WHAT TO WORK ON: Output exactly, with nothing added, the entries from the first line through the line with "NbTa2Fe3 (P4/mmm), spin-polarized, relaxed in r2SCAN".

━━━━━ RAW DATA ━━━━━

Relaxed structures: NbTa2Fe3

In NbTa2Fe3, every Nb atom was replaced by Zr or Hf. Each began in the structure of NbTa2Fe3, and the atoms and the lattice relaxed within its symmetry.

NbTa2Fe3 (P4/mmm), spin-polarized, relaxed in r2SCAN (our DFT code):
{"group": "P4/mmm", "cell": {"a": 3.068, "c": 9.199}, "sites": [["Fe", "1d", 0.5, 0.5, 0.5], ["Fe", "2h", 0.5, 0.5, 0.1695], ["Nb", "1a", 0, 0, 0], ["Ta", "2g", 0, 0, 0.3337]]}

NbTa2Fe3 (P4/mmm), spin-polarized, relaxed in OFR2 (VASP):
{"group": "P4/mmm", "cell": {"a": 3.038, "c": 9.121}, "sites": [["Fe", "1d", 0.5, 0.5, 0.5], ["Fe", "2h", 0.5, 0.5, 0.1703], ["Nb", "1a", 0, 0, 0], ["Ta", "2g", 0, 0, 0.3332]]}

NbTa2Fe3 (P4/mmm), spin-polarized, relaxed in HSE06 (our DFT code):
{"group": "P4/mmm", "cell": {"a": 3.123, "c": 9.375}, "sites": [["Fe", "1d", 0.5, 0.5, 0.5], ["Fe", "2h", 0.5, 0.5, 0.1673], ["Nb", "1a", 0, 0, 0], ["Ta", "2g", 0, 0, 0.3346]]}

ZrTa2Fe3 (P4/mmm), spin-polarized, relaxed in OFR2 (VASP):
{"group": "P4/mmm", "cell": {"a": 3.053, "c": 9.364}, "sites": [["Fe", "1d", 0.5, 0.5, 0.5], ["Fe", "2h", 0.5, 0.5, 0.1855], ["Ta", "2g", 0, 0, 0.3366], ["Zr", "1a", 0, 0, 0]]}

ZrTa2Fe3 (P4/mmm), spin-polarized, relaxed in HSE06 (our DFT code) (doubtful):
{"group": "P4/mmm", "cell": {"a": 3.167, "c": 9.608}, "sites": [["Fe", "1d", 0.5, 0.5, 0.5], ["Fe", "2h", 0.5, 0.5, 0.1862], ["Ta", "2g", 0, 0, 0.338], ["Zr", "1a", 0, 0, 0]]}

HfTa2Fe3 (P4/mmm), spin-polarized, relaxed in r2SCAN (our DFT code):
{"group": "P4/mmm", "cell": {"a": 3.081, "c": 9.316}, "sites": [["Fe", "1d", 0.5, 0.5, 0.5], ["Fe", "2h", 0.5, 0.5, 0.1791], ["Hf", "1a", 0, 0, 0], ["Ta", "2g", 0, 0, 0.3354]]}

HfTa2Fe3 (P4/mmm), spin-polarized, relaxed in OFR2 (VASP):
{"group": "P4/mmm", "cell": {"a": 3.054, "c": 9.221}, "sites": [["Fe", "1d", 0.5, 0.5, 0.5], ["Fe", "2h", 0.5, 0.5, 0.1777], ["Hf", "1a", 0, 0, 0], ["Ta", "2g", 0, 0, 0.3351]]}

HfTa2Fe3 (P4/mmm), spin-polarized, relaxed in HSE06 (our DFT code) (doubtful):
{"group": "P4/mmm", "cell": {"a": 3.159, "c": 9.525}, "sites": [["Fe", "1d", 0.5, 0.5, 0.5], ["Fe", "2h", 0.5, 0.5, 0.1821], ["Hf", "1a", 0, 0, 0], ["Ta", "2g", 0, 0, 0.3354]]}

HfTa2Fe3 (P4/mmm), held on the lattice of NbTa2Fe3, spin-polarized, relaxed in r2SCAN (our DFT code):
{"group": "P4/mmm", "cell": {"a": 3.068, "c": 9.2}, "sites": [["Fe", "1d", 0.5, 0.5, 0.5], ["Fe", "2h", 0.5, 0.5, 0.178], ["Hf", "1a", 0, 0, 0], ["Ta", "2g", 0, 0, 0.3352]]}

HfTa2Fe3 (P4/mmm), held on the lattice of NbTa2Fe3, spin-polarized, relaxed in PBEsol (our DFT code):
{"group": "P4/mmm", "cell": {"a": 3.026, "c": 9.104}, "sites": [["Fe", "1d", 0.5, 0.5, 0.5], ["Fe", "2h", 0.5, 0.5, 0.1769], ["Hf", "1a", 0, 0, 0], ["Ta", "2g", 0, 0, 0.3352]]}

HfTa2Fe3 (P4/mmm), held on the lattice of NbTa2Fe3, spin-polarized, relaxed in OFR2 (VASP):
{"group": "P4/mmm", "cell": {"a": 3.038, "c": 9.12}, "sites": [["Fe", "1d", 0.5, 0.5, 0.5], ["Fe", "2h", 0.5, 0.5, 0.1763], ["Hf", "1a", 0, 0, 0], ["Ta", "2g", 0, 0, 0.3349]]}

HfTa2Fe3 (P4/mmm), held on the lattice of NbTa2Fe3, spin-polarized, relaxed in HSE06 (our DFT code) (doubtful):
{"group": "P4/mmm", "cell": {"a": 3.122, "c": 9.376}, "sites": [["Fe", "1d", 0.5, 0.5, 0.5], ["Fe", "2h", 0.5, 0.5, 0.1798], ["Hf", "1a", 0, 0, 0], ["Ta", "2g", 0, 0, 0.3338]]}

━━━━━

TASK SOLUTION:
Relaxed structures: NbTa2Fe3

In NbTa2Fe3, every Nb atom was replaced by Zr or Hf. Each began in the structure of NbTa2Fe3, and the atoms and the lattice relaxed within its symmetry.

NbTa2Fe3 (P4/mmm), spin-polarized, relaxed in r2SCAN (our DFT code):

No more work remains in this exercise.